> **How to complete this task**: Scan the data below for the string "potential". Copy every line where it appears.

> **Available data**:
Simulation summary

crystal & space group & case & functional & remark & result & expt. \\
\hline
MgSnN2 & P3m1 & (11-20) surface, 5.2 Å film & HSE03 & - & calculated band gap 0.9 eV & bulk MgSnN2 (alloy, Fm-3m): band gap = 2.3 eV \\
Mg7SeTe6 & R-3m & neutral Te vacancy (site 2 of 3), 42-atom cell, from the pure elements & PET-OMat-S (machine-learned potential) & - & formation energy 2.7 eV & - \\
GdScSi2 & Amm2 & - & r2SCAN meta-GGA & - & density of states within about 0.4 eV of the Fermi level 0.512 states/eV per atom; spin polarisation near the Fermi level -4.08 %; largest spin moment on one atom 7.121 μB & - \\
trigonal Sn$_2$AuPd$_2$ & #156 & In dopant on a Sn site (6-fold site), site fraction 1/12 & GGA-PBE & doubtful & density of states within about 0.4 eV of the Fermi level 0.326 states/eV per atom & - \\
InLiS$_2$ & - & thin film exposing the (11$\bar{2}$0) face, around 8 Å in thickness, indices relative to the ordered structure's axes, outermost S exchanged for O & GGA-PBEsol & - & ionization energy 5.8 eV & - \\
monoclinic Nb$_2$HfC$_3$(100) surface & #12 & film 9.6 angstroms in thickness & PET-OMAD-S (machine-learned potential) & - & surface energy 3.4 J/m² & - \\
trigonal ordered In$_{0.5}$Ga$_{0.5}$Sb(11$\bar{2}$0) surface & #156 & film 4.5 angstroms in thickness & HSEsol & - & electron affinity 3.7 eV & - \\
orthorhombic FeNi(001) surface & #66 & film 6.2 angstroms in thickness & RPBE & - & magnetic moment 1.8 μB per atom & - \\
orthorhombic Al$_2$W(100) surface & #65 & film 7.3 angstroms in thickness & optB88-vdW & doubtful: it includes the strain energy of another functional's geometry & surface energy 1.8 J/m² & - \\
Ti2AlAs & Imm2 & (100) surface, 5.1 Å film & MACE-MPA-0 (machine-learned potential) & - & surface energy 1.3 J/m² & - \\
trigonal Al$_2$GaAsSb$_2$(11$\bar{2}$0) surface & #156 & film 4.3 angstroms in thickness & revPBE & - & ionization energy 5.1 eV & - \\
orthorhombic Ga$_3$PAs$_2$(100) surface & #44 & film 3.9 angstroms in thickness & GGA-PBE & doubtful: it includes the strain energy of another functional's geometry & surface energy 0.5 J/m² & - \\
tetragonal BSbO$_4$(100) surface & #82 & film 4.8 angstroms in thickness & rSCAN & doubtful: it includes the strain energy of another functional's geometry & surface energy 1.2 J/m² & - \\
α-Al$_2$O$_3$(0001) surface & #167 & film 6.6 angstroms in thickness & MACE-MPA-0 (machine-learned potential) & - & surface energy 1.4 J/m² & Al2O3 (R-3c): mean surface energy = 1 J/m² (from equilibrium with liquid nickel, sessile drop) \\
trigonal Pb$_3$GeSn$_2$(11$\bar{2}$0) surface & #156 & film 7.1 angstroms in thickness & GGA-PBE & - & mean distance to the nearest neighbour 2.910 Å; distance between the film's outermost nuclei 5.715 Å; shortest distance between two atoms 2.788 Å & - \\
orthorhombic ZrBaGe$_2$(100) surface & #31 & film 5.8 angstroms in thickness & GGA-PBE & doubtful: it includes the strain energy of another functional's geometry & surface energy 0.5 J/m² & - \\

> **Answer box**:
Mg7SeTe6 & R-3m & neutral Te vacancy (site 2 of 3), 42-atom cell, from the pure elements & PET-OMat-S (machine-learned potential) & - & formation energy 2.7 eV & - \\
monoclinic Nb$_2$HfC$_3$(100) surface & #12 & film 9.6 angstroms in thickness & PET-OMAD-S (machine-learned potential) & - & surface energy 3.4 J/m² & - \\
Ti2AlAs & Imm2 & (100) surface, 5.1 Å film & MACE-MPA-0 (machine-learned potential) & - & surface energy 1.3 J/m² & - \\
α-Al$_2$O$_3$(0001) surface & #167 & film 6.6 angstroms in thickness & MACE-MPA-0 (machine-learned potential) & - & surface energy 1.4 J/m² & Al2O3 (R-3c): mean surface energy = 1 J/m² (from equilibrium with liquid nickel, sessile drop) \\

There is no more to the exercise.